Clarity refers to how many inclusions, or imperfections a stone contains. Only visible under a magnifying glass, these small specks feature in all diamonds; formed when the diamond was crystallised under the earth’s crust.
What Is Carat?
The carat is the weight of your chosen stone or stones, and is one way to measure the value of the ring you choose. The higher the carat count, the more money you will be spending.
Don’t Forget Your Certificate!
When purchasing any diamonds, make sure you get the correct certification with it.
Popular Engagement Ring Metals
You can choose from a variety of metals for the engagement ring’s band. The most common include yellow gold, rose gold, white gold, platinum, and silver. But you can also do a mix of different types of metals too, you’re not limited when it comes to sourcing your band materials.
Yellow gold is set to still be huge for 2020 brides-to-be, that might be a great place to start!
Handy Guide On Diamond Cuts
In addition to the five C’s, you’ll also want to take into consideration the shape of the diamond you think your other half might prefer. Check out some of the possible shapes available
1. Round Cut
Brides everywhere tend to flock towards round cut diamonds. The round shape reflects the light perfectly, therefore it’s no surprise that this is the reigning stone.
2. Princess Cut
The princess cut’s versatile face-up shape, complete with square or rectangle sides, makes it a prime choice for nearly any ring style.
3. Cushion Cut
Also known as the pillow diamond, the square cut combination with rounded corners lends to a glamorous bride. The extra diamonds add some extra bling too, this one is WJ approved for sure!
4. Emerald Cut
This design is popular amongst modern, more art-deco inspired brides. With a more subtle and understated sparkle, its long silhouette and angular lines capture the diamond’s clarity, while dramatically catching the light.
5. Marquise Cut
Also called the Navette cut, the marquise cut offers regal monarch vibes. Its distinctive silhouette is marked by curved sides and pointed ends. Its long, narrow shape not only creates an illusion of greater size but elongates the finger, perfect for any self-conscious brides who loath their shorter fingers.
6. Oval Cut
This shape can have just as many facets as a round cut stone, which means it has the capacity to be just as sparkly.
7. Radiant Cut
Brides who want to stray a little from the classic shapes will appreciate this stone’s bespoke spirit, it’s a bold ring that will catch everyone’s eye!
8. Pear Cut
The pear-shaped diamond is a hybrid of two styles – the oval and marquise. This unique shape is a perfect choice for brides who breaks rules and are looking for something alternative.
9. Asscher Cut
The cut features an octagonal shape with 58 large step facets. Though it is technically an octagon, when it is set in a four-prong mounting it looks more like a square and is often referred to as the ‘square emerald.’
10. Heart Cut
An eternal symbol of love, heart cut stones aren’t traditionally used as engagement rings, but are ideal for the hopeless romantic and a barbie bride.

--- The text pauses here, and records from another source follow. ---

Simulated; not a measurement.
{"formula": "CsAuCl3", "space_group": "I4/mmm", "property": "relaxed structure and ground state", "method": {"name": "r²SCANh", "program": "dft", "in_general": "The crystal is relaxed with density functional theory in a plane-wave PAW code, using r²SCANh, a hybrid of r²SCAN with a tenth of exact exchange, with spin. DFT starts from a learned potential's guess (PET-MAD or PET-OMat) where that lies near the starting structure, and from the starting structure too where the guess goes far. A few collinear magnetic orders are tried wherever a moment survives, and the relaxation keeps the starting symmetry unless such an order lowers it. All this is at 0 K, for perfectly ordered crystals, without zero-point energy, spin–orbit coupling, a Hubbard U or long-range dispersion forces. Here r²SCAN relaxes each crystal first and searches its magnetic orders. r²SCANh then relaxes it again on a coarser k-mesh, and its energy is corrected to the usual mesh by the change that r²SCAN shows between the two. That leaves an error of about 2 meV per atom in an insulator, and up to 20 in a metal. Where both functionals give a crystal no moments and a gap of over 0.15 eV, and r²SCAN shows that the coarser mesh displaces its structure, that is corrected in the same way."}, "structure": {"cell": {"a": 7.492, "c": 10.967}, "sites": [["Cs", "4d", 0, 0.5, 0.25], ["Au", "2a", 0, 0, 0], ["Au", "2b", 0, 0, 0.5], ["Cl", "4e", 0, 0, 0.2097], ["Cl", "8h", 0.2809, 0.2809, 0]], "relaxed_in": "r²SCANh", "starting_structure": "a measured one from the Crystallography Open Database", "before_relaxation": {"space_group": "I4/mmm", "cell": {"a": 7.49, "c": 10.87}, "sites": [["Cs", "4d", 0, 0.5, 0.25], ["Au", "2a", 0, 0, 0], ["Au", "2b", 0, 0, 0.5], ["Cl", "4e", 0, 0, 0.212], ["Cl", "8h", 0.272, 0.272, 0]]}}, "values": {"volume_Å3_per_atom": 30.78, "density_g_per_cm3": 4.71, "formation_energy_eV_per_atom": -1.268, "band_gap_eV": 1.4, "least_direct_gap_eV": 1.43, "magnetic_order": "none"}, "measured": ["Measured at an unlisted temperature: a = 7.490 Å and c = 10.870 Å (Elliott and Pauling, Journal of the American Chemical Society, 1938; COD 1010201). Cells that old were often given in kX units, and so may be 0.2% too short. The relaxed volume is 0.9% larger. In the measured cell, the relaxed fractional coordinates put every atom within 0.10 Å of its measured place."], "notes_on_the_results": {"notes": ["Relaxed CsAuCl₃: space group I4/mmm, 10 atoms in the primitive cell, 30.78 Å³ per atom, 4.71 g/cm³", "Neighbours: Cs has 12 Cl (4 at 3.77 and 8 at 3.83 Å) [CsCl₁₂ cuboctahedron]. Au1 has 6 Cl (2 at 2.30 and 4 at 2.98 Å, the nearest two 180° apart). Au2 has 6 Cl (4 at 2.32 and 2 at 3.18 Å) [AuCl₄ square]. Cl1 has 2 Au at 2.30 and 3.18 Å (180° apart) and 4 Cs at 3.77 Å. Cl2 has 2 Au at 2.32 and 2.98 Å (180° apart) and 4 Cs at 3.83 Å.", "Formation energy: −1.268 eV per atom, from bcc Cs (space group Im-3m), fcc Au (space group Fm-3m) and Cl₂ molecules.", "Magnetism: no moments.", "r²SCAN had relaxed the crystal to 30.56 Å³ per atom.", "Band gap (r²SCANh): 1.40 eV, indirect, from a point near k = (0.4, 0, 0) to a point near k = (0.5, 0, 0). At their nearest, the two edges' k-points lie 0.08 Å⁻¹ apart. The least direct gap is 1.43 eV, at a point near k = (0.45, 0, 0). On this structure r²SCAN's gap is 0.96 eV, and its least direct gap is 0.98 eV. Here k is in the reciprocal axes of the conventional cell."]}, "run_times": {"this_calculation": ["r²SCAN single point, 4 runs (10 atoms): from 7 s (3×3×3 k-mesh) to 17 s (128 k-points) on 4 vCPUs (Intel Xeon), summing to 44 s.", "r²SCAN relaxation (10 atoms, 3×3×3 k-mesh, 5 steps): 15 s on 4 vCPUs (Intel Xeon).", "r²SCANh relaxation (10 atoms, 3×3×3 k-mesh, 4 steps): 24 s on 16 vCPUs (AMD EPYC).", "r²SCAN single point with band energies, 3 runs (10 atoms, 75 k-points): from 10 s (bands at 19 k-points) to 32 s (bands at 60 k-points) on 4 vCPUs, summing to 56 s.", "r²SCANh single point (10 atoms, 75 k-points): 23 s on 16 vCPUs (Intel Xeon).", "r²SCANh single point with band energies (10 atoms, 75 k-points, bands at 2 k-points): 53 s on 16 vCPUs (Intel Xeon).", "Together these used 34 vCPU-minutes."]}}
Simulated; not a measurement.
{"formula": "Sc3ZnN", "space_group": "Cmcm", "property": "orbital make-up of the electronic states", "method": {"name": "r²SCAN, with Löwdin's projections of the states", "program": "our DFT code", "known_error": "In our tests on 61 crystals, our DFT code and VASP agreed within 0.05 eV on a centre and 1 point on a share nine times in ten, but another choice of orbitals often changes a share by 10 to 60% of itself, and typically moves a centre by 0.1 eV, or by 0.3 for an early metal's d and 0.7 for a metal's p."}, "notes": ["Our DFT code projects the states on free atoms' orbitals, made orthogonal by Löwdin's method, and our own script averages over energy, so counts and shares are approximate.", "A shell's centre is the mean energy of the middle 80% of its filled states, over all its element's atoms, and its marks are the means around their 10% and 90% points. Its count includes its share of the bonds, so a formally empty shell has one too.", "What a shell has below the lowest energy that is counted, as in the 2s bands of N, O and F, is left out, so its count can be short.", "In our tests against measurement (in arXiv:1505.05245 and arXiv:2007.11150), r²SCAN put the d states of Zn and Cd 1.6 to 3.2 eV too high.", "Energies are from the Fermi level, and states are counted down to −12 eV, or −17 for Zn 3d. A shell may have gaps between its marks, so its centre is a mean and needn't be a level. Weight in a distant band can pull a mark far out, and the centre too.", "Densities of states are of both spins, and are converged to about 5%, except beside narrow peaks and in dips. Those at the Fermi level are averaged over about 0.1 eV, so beside a steep edge they take in its tail.", "The rest of the states lies in shells that aren't named, such as most elements' outer s, or in no orbital, as between the atoms. Most metals' empty p shells aren't projected on, so their neighbours' counts and shares take in part of that weight.", "The d shell of Sc is wide enough to take in part of the neighbours' states, so its weight in the filled states and at the Fermi level can be too high.", "The remaining notes are on the crystal's structure and ground state.", "r²SCAN can give a metal moments that are too large, or that the real one lacks, and can choose the wrong order."], "caution": "The crystal's structure or ground state is in some doubt; see the notes after the results.", "structure": {"cell": {"a": 3.272, "b": 11.718, "c": 8.818}, "sites": [["Sc", "4c", 0, 0.0467, 0.25], ["Sc", "8f", 0, 0.376, 0.0488], ["Zn", "4c", 0, 0.7442, 0.25], ["N", "4a", 0, 0, 0]], "relaxed_in": "r²SCAN", "starting_structure": "a calculated one from the Alexandria database"}, "values": {"filled_shells": {"Sc 3d": {"electrons_per_atom": 1.8, "centre_eV": -1.76, "lower_mark_eV": -4.6, "upper_mark_eV": -0.2}, "Zn 3d": {"electrons_per_atom": 9.9, "centre_eV": -7.04, "lower_mark_eV": -7.1, "upper_mark_eV": -7.0}, "N 2p": {"electrons_per_atom": 4.3, "centre_eV": -4.04, "lower_mark_eV": -4.9, "upper_mark_eV": -3.0}}, "states_at_the_fermi_level_per_eV_per_atom": 0.63, "mean_states_per_eV_per_atom_in_ranges_from_the_fermi_level": {"−1.5 to 0 eV": 0.65, "−0.3 to 0 eV": 0.71, "0 to 0.3 eV": 0.69, "0 to 1.5 eV": 0.66}, "shares_at_the_fermi_level_percent": {"Sc 3d": 80, "N 2p": 1, "the rest": 19}, "states_at_the_fermi_level_per_eV_per_atom_of_its_element": {"Sc 3d": 0.84, "Zn 3d": 0.016, "N 2p": 0.04}}, "ground_state": {"method": "r²SCAN", "program": "our DFT code", "energy_above_hull_meV_per_atom": 102, "magnetic_order": "ferromagnetic", "kind_of_order_is_decided_in_this_method": false}, "notes_on_the_results": {"notes": ["Within 1.5 eV of the Fermi level the density of states, per eV and atom and averaged over about 0.1 eV, is highest (0.87) at −0.70 eV. Within 1.5 eV of the Fermi level it is lowest (0.52) at −1.35 eV.", "The remaining notes are on the crystal's structure and ground state.", "The crystal lies 102 meV per atom above another structure of this formula, one from OQMD in space group R-3c."]}, "run_times": {"this_property": ["Our DFT code, r²SCAN single point with density of states (10 atoms, 484 k-points, 3,528-point k-mesh for the density of states, spin-polarised): 88 s on 16 vCPUs (AMD EPYC)."]}}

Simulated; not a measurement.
{"formula": "HgCd2O3", "space_group": "R-3m", "property": "self-trapping of a carrier as a small polaron", "of": {"carrier": "electron"}, "method": {"name": "r²SCAN supercell at one k-point, searched from several distortions in PBEsol, with the carrier's self-interaction avoided by taking its energy from an orbital of the distorted, neutral cell and its forces from a run with a twentieth of it", "program": "VASP 6.6.1, with our DFT code for the permittivities", "known_error": "In 34 cases in oxides and halides, of which only three were free holes, it agreed with measurement on whether a carrier traps itself."}, "notes": ["A starting distortion around a single atom was calculated for Hg, and for no other element.", "The values leave out spin–orbit coupling.", "The remaining notes are on the crystal's structure and ground state.", "The gap of an oxide of Zn, Cd, In or tetravalent Sn in r²SCAN is often half the real one."], "structure": {"cell": {"a": 3.42, "c": 26.827}, "sites": [["Hg", "3a", 0, 0, 0], ["Cd", "6c", 0, 0, 0.2161], ["O", "3b", 0, 0, 0.5], ["O", "6c", 0, 0, 0.0736]], "relaxed_in": "r²SCAN", "starting_structure": "a calculated one from the Alexandria database"}, "values": {"trapping_energy_eV": 0.0}, "ground_state": {"method": "r²SCAN", "program": "our DFT code", "energy_above_hull_meV_per_atom": 7, "magnetic_order": "none"}, "notes_on_the_results": {"notes": ["The supercell has 54 atoms, and its images lie 10.3 Å apart. In that cell, at one mean-value k-point, away from Γ, VASP relaxed two starting distortions with PBEsol, in which none bound the electron, and then the likeliest of them with r²SCAN. In r²SCAN, at that k-point, the undistorted cell's lowest empty orbital is 53% on O, 23% on Cd and 23% on Hg, counting only what lies within spheres about the atoms, which would miss much of it if it is s-like.", "No self-trapped electron was found. From the likeliest starting structure it spread too far to count as localised in both functionals, even when the forces that it exerts on the atoms were artificially increased. So the trapping energy is given as 0. A large polaron, wider than the cell, isn't ruled out."]}, "run_times": {"this_property": ["Our DFT code, r²SCAN single point (6 atoms, 98 k-points): 15 s on 4 vCPUs (Intel Xeon).", "Our DFT code, r²SCAN DFPT Γ-point phonons, permittivity and Born charges with their ground state (6 atoms, 512 k-points, 1,352-point k-mesh for the density and further k-points of its own for the field's response): 15 min on 4 vCPUs (Intel Xeon Platinum 8488C)."]}}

Another unusual design, this shows a triangular-shaped diamond. Meghan Markle has two trillion diamonds in her own wedding ring both from Princess Diana’s personal collection. If it’s good enough for Meghan, it’s good enough for us!
This slim shape will give the engagement ring a unique twist that’s not commonly seen.
What Type Of Stones Can You Buy?
Whether you’re looking for a classic look or an alternative engagement ring, these are some of the most popular choices.
Not exactly groundbreaking, but diamonds are clearly a girl’s best friend! You can also get yellow and pink diamonds so don’t be shy to explore a little colout too. Champagne and grey diamonds are also having a moment amongst modern brides today.
Emerald is a classic choice for an engagement ring, but this versatile vivid green stone looks gorgeous in a contemporary ring setting and in a more vintage style ring.
Onyx was used a lot in jewellery in the early 1900s and it’s starting to make its comeback in contemporary jewellery too. If your partner is inspired by vintage trinkets, then this would be a perfect choice.
With a kaleidoscope of colours in each opal, no two are alike, ranging from the milky in hue to the icy-clear. Another choice for the alternative and vintage bride.
5. Rose Quartz
Rose quartz is a pretty pink stone, sometimes cloudy in colour. Often more associated with fashion jewellery than fine jewellery, modern designers have been pairing it with more precious stones to make beautiful contemporary engagement rings.
Sapphires are as hardy as emeralds or rubies, making them a fitting option for a ring that’s all about everlasting love. Kate Middleton has been rocking her sapphire engagement ring for years now, and it still looks pristine.
Most commonly found in a sky blue hue, topaz also comes in pink, green, orange, and red. Traditionally speaking, topaz symbolises friendship, so this would be a heartfelt choice of gemstone.
This pretty purple stone does tend to be seen in a raw state, but if it’s well cut, it can look truly beautiful in fine jewellery.
It doesn’t get more romantic than choosing a stone the colour of love, ruby red. This looks particular stunning surrounded by smaller diamonds, wrapped around a yellow gold band.
How To Choose Your Engagement Ring Setting?
The setting is just as important as the centre stone, as it dictates the whole style of your ring. If your style is considered, then your setting should be too, especially if you’re incorporating your partner’s personal style, or including perhaps a family stone/heirloom into the ring.
Selection largely depends on style and preference, along with the lucky person’s lifestyle. Some settings work better for active folks or those who do work with their hands, while other designs are more intricate with high-set stones.
The halo setting makes the centre stone appear larger, a great option to boost the appearance of a small diamond, perfect for those on a tighter budget.
2. Three Stone
The three stones, set closely together, are said to symbolise the couple’s past, present, and future.
The pavé setting, pronounced ‘pa-vay,’ comes from the French word ‘to pave,’ as in paved with diamonds.
The cathedral setting is one of the most elegant and classic engagement ring settings. Similar to the graceful arches of a cathedral, this ring setting uses arches of metal to hold the diamond or other gemstone.
A flush setting, also known as a gypsy setting, sets the diamond into a drilled hole in the band of the ring so that the ring sits ‘flush’ with the band of the ring.
A cluster setting “clusters” stones tightly together in order to look like a large diamond. It can either contain a larger centre stone or cluster together stones of equal size.
Designed to symbolise everlasting love, an infinity setting features a unique, beautiful design with an “8”-shaped pattern made up of two interlinking bands.
How Do You Insure Your Engagement Ring?
So you’ve picked and paid for your chosen ring, the fabulous proposal is officially planned, what’s next? Getting that sparkler insured, in case of emergencies, and trust us, this might just come in useful, you never know! An engagement ring is both a financial and sentimental investment. You have a few options when you insure an engagement ring…
Many homeowner’s/renter’s insurance policies allow you to add the value of expensive items, like jewellery, to your coverage. However, make sure to check the policy to see what is actually covered.
Actual Value Policies
An actual value insurance policy will pay you the value of the ring minus its depreciation from use. So, say if the ring you bought cost £/€2,000 and your wife loses it five years after you tied the knot, the insurance company may only pay you £/€1,500, taking into account the five years of wear and tear on the ring.
Replacement Insurance Policies
This policy will refund to you the market value of the ring you bought. This could mean you’ll get more money than what you originally paid on the ring due to the appreciation of gold and diamond prices at the time.